Re-establishing the reputation of Zlín as the town of footwear, linking footwear research with practice and supporting young promising designers as well as established footwear companies – these are the aims of the new Footwear Research Centre that was officially launched by Tomas Bata University in Zlín during an opening ceremony held at the end of April.
“The Centre will serve as a research unit with a global scope of activities. It is intended for testing of footwear materials, technologies and design. We want to offer its services not only to world-renowned footwear brands but also to start-up entrepreneurs,” said Prof. Petr Sáha, who initiated the establishment of the Centre.

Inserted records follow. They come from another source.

DFT results

crystal  symmetry  functional  effective mass of electrons [m_0]
Sr3SbN  P6_3/mmc  r2SCAN+rVV10  0.46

First-principles data

ZnMg4S2SeTe2 (space group Cm) / HSE06 (remark: doubtful: it includes the strain energy of another functional's geometry) / energy of mixing from Zn5S2SeTe2 and Mg5S2SeTe2 in the Cm structure: 22.33 meV/atom
Zn3Mg2S2SeTe2 (space group Cm) / HSE06 (remark: doubtful: it includes the strain energy of another functional's geometry) / energy of mixing from Zn5S2SeTe2 and Mg5S2SeTe2 in the Cm structure: 20.61 meV/atom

{"formula": "trigonal Sc2PdB3C3Bi", "sg": "P3, No. 143", "xc": "DFT (r2SCAN)", "magnetic moment per atom [μB per atom]": 0.00}
{"formula": "MgZnS2", "sg": "Cmmm", "xc": "hybrid DFT (HSE06)", "formation energy per atom [eV/atom]": -1.23}
{"formula": "hexagonal Sn3W2O9", "sg": "P63/m, No. 176", "xc": "DFT (r2SCAN)", "remark": "with spin-orbit coupling", "energy above the convex hull of competing phases [meV/atom]": 73}
{"formula": "hexagonal Ir2B3", "sg": "P63/mmc, No. 194", "xc": "DFT (r2SCAN)", "mass per unit volume [g cm⁻³]": 13.63, "energy above the convex hull of competing phases [meV/atom]": 64, "cohesive energy per atom [eV/atom]": 6.71, "N(E_F) [per eV per atom]": 0.21}
{"formula": "tetragonal beryllium silicon nitride", "sg": "P41212, No. 92", "xc": "hybrid DFT (HSE06)", "theoretical E_gap [eV]": 6.40}
{"formula": "CdGa2SiN4", "sg": "Pmn21", "xc": "r²SCAN+rVV10", "mass per unit volume [g cm⁻³]": 6.05, "energy above the convex hull of competing phases [meV/atom]": 22, "cohesive energy per atom [eV/atom]": 4.66}
{"formula": "Zn2Pt2HfO8", "sg": "Pnnm", "xc": "DFT (r2SCAN)", "shear modulus [GPa]": 60, "Young's modulus E [GPa]": 163}
{"formula": "CoFe3(PO4)4", "sg": "Pm", "xc": "r²SCAN+U", "formation energy per atom [eV/atom]": -2.12}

First-principles data

formula & symmetry & theory & mean atomic volume [Å^3/atom] \\
\hline
LiGeB6 & Cmce & r2SCAN & 9 \\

First-principles data

HSE06@PBE run on orthorhombic tridymite (SiO2) (C2221), (110) surface, 4.3 Å film finished: IP = 9.73 eV; vs experiment: SiO2 (amorphous): ionisation energy = 9.4 eV
r2SCAN run on cubic boron monoarsenide(110) slab, 10.2 Å film finished: IP = 5.35 eV
PBEsol run on wurtzite AlP (P63mc), (10-10) surface, 10.0 Å film finished: IP = 5.71 eV
PBEsol run on ordered Cd0.5Zn0.5Se(11-20) slab (P3m1), 4.1 Å film finished: IP = 5.98 eV
r2SCAN run on CdHgZnTe3 (Imm2), (100) surface, 4.5 Å film finished: IP = 5.37 eV
PBE0@PBE run on monoclinic zirconium(IV) oxide(001) slab, 5.2 Å film finished: IP = 8.69 eV
PBEsol run on orthorhombic lanthanum rhodium oxide(001) slab, 5.4 Å film finished: IP = 4.36 eV
SCAN run on Rb3Bi, (0001)-oriented slab, about 12 Å thick, with Cs for the outermost Rb finished: IP = 1.94 eV
revPBE run on ZnSe (zinc monoselenide), (110)-oriented slab, about 10 Å thick, with S for the outermost Se finished: IP = 5.55 eV
LDA run on SnPtS4 (Imma), (110) surface, 5.1 Å film finished: IP = 5.83 eV
PBE run on ordered Bi2S1.5Te1.5, two-dimensional crystal finished: IP = 5.56 eV
LDA run on ordered PbSe0.5Te0.5(11-20) slab (R-3m), 4.4 Å film finished: IP = 4.91 eV
revPBE run on Rb2PdC2(11-20) slab (P-3m1), 8.0 Å film finished: IP = 2.52 eV
PBEsol+D3 run on ordered InSe0.5S0.5(100) slab (Pmn21), 6.0 Å film finished: IP = 5.30 eV
LAK run on CdBe4Se5(100) slab (I-4m2), 7.4 Å film finished: IP = 5.39 eV
PBEsol run on ordered Sn0.2Ge0.8Se0.2Te0.8(11-20) slab (R3m), 8.4 Å film finished: IP = 4.64 eV
PBEsol run on B2NAs(010) slab (C2/m), 5.3 Å film finished: IP = 5.21 eV
TPSS run on NaSnP (P63mc), (11-20) surface, 7.9 Å film finished: IP = 3.67 eV
PBE run on ilmenite-type lithium metaniobate(0001) slab, 18.9 Å film finished: IP = 6.71 eV
PBE+D3 run on ordered K0.4Na0.6Cl(100) slab (I4/mmm), 8.4 Å film finished: IP = 6.03 eV
HSE06@PBE run on ordered Mg0.5Zn0.5O, (110)-oriented slab, about 8 Å thick ({100} on the underlying cubic axes), with Sn for the outermost Zn finished: IP = 5.82 eV
HSE06 run on AlN (aluminium nitride), two-dimensional crystal finished: IP = 6.13 eV
r2SCAN+rVV10 run on GeSb2Se2Te2 (R3m), two-dimensional crystal, 2 layers (remark: doubtful) finished: IP = 5.75 eV
vdW-DF2 run on ordered Sn0.5Ge0.5Bi2Te4 (Cm), two-dimensional crystal, 1 layer (remark: doubtful) finished: IP = 5.33 eV
WC run on perovskite MgGeO3 (Pnma), (001) surface, 5.0 Å film finished: IP = 6.17 eV
HSE06@PBE run on 3C-carborundum(110) slab (F-43m), 6.2 Å film, hydrogen-capped finished: IP = 5.78 eV
HSE06@PBE run on 3C-gallium monophosphide(110) slab, 11.7 Å film finished: IP = 5.76 eV; vs experiment: ionisation energy = 5.98 eV (single crystal, (110) face, 1x1 surface)
PBE run on Li2GeWO6(11-20) slab (R-3), 7.6 Å film finished: IP = 7.31 eV
r2SCAN run on ordered W0.5Mo0.5Se2 (Pmma), two-dimensional crystal, 3 layers finished: IP = 5.10 eV
revPBE run on Hf2TiS6, neutral antisite Hf on the Ti sublattice (Hf_Ti) in a sheet, 36-atom cell finished: IP = 6.04 eV
revPBE+D3(BJ) run on InGaAlN3(100) slab (P21), 4.9 Å film finished: IP = 4.77 eV
HSE06@PBE run on LaYO3 (lanthanum yttriate) (R32), (10-10) surface plane, 5.2 Å film finished: IP = 5.21 eV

Simulation summary

HSE06@PBE predicts that Ga2PAs (space group P3m1) has a computed energy band gap of 1.62 eV. In experiments on GaP0.5As0.5 (alloy, F-43m), the band gap is 2.05 eV.
DFT-LDA gives Ba4HfSnZr2O12 (space group P4/mmm) a computed energy band gap of 3.23 eV.
B3LYP predicts that half-Heusler TiPtGe (space group F-43m) has a computed energy band gap of 2.15 eV.
HSE06 hybrid DFT predicts that Ca2ZrTiO6 (space group P4/mmm) has a computed energy band gap of 3.94 eV.
GGA-PBE predicts that Ba2ZrTiO6 (space group P4/mmm) has a computed energy band gap of 1.75 eV. In experiments on Ba2ZrTiO6 (alloy, Pm-3m), the band gap is 3.3 eV (diffuse reflectance).
PBE0 gives Sr3SnTi2O9 (space group P4/mmm) a computed energy band gap of 4.05 eV.
GGA-PBE predicts that Pb2Pd3As (space group R-3m) has a computed energy band gap of 0.00 eV.
GGA-PBE gives CuAlCr4S8 (space group F-43m) (remark: doubtful: the gap is so narrow that the bands may be crossed or inverted) a computed energy band gap of 0.05 eV.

The Footwear Research Centre is a component part of the University Institute, which has been intensively cooperating with the Bata company for a long time; the Centre focuses on testing of materials and shoes in the Centre of Polymer Systems, for example.
“We want to return to the tradition that belongs to Zlín. But today’s footwear technology also includes good marketing, design, material science, IT technology, chemistry and biomechanics. And these are the very fields that we focus on at the University,” added Vladimír Sedlařík, Rector of TBU.
The Footwear Research Centre also houses the recently accredited Shoe Testing Laboratory, thanks to which it will be possible to test physic-mechanical properties of footwear materials and products. “We are able to evaluate whether the material is suitable or not for advanced footwear. We also test, for example, the suitability of surface treatment of footwear materials from the point of view of resistance to repeated bending, and that both at common temperatures and temperatures of down to minus 25 degrees Celsius,” described Luděk Suchomel, a technologist working at the Centre, who has more than thirty years of professional experience.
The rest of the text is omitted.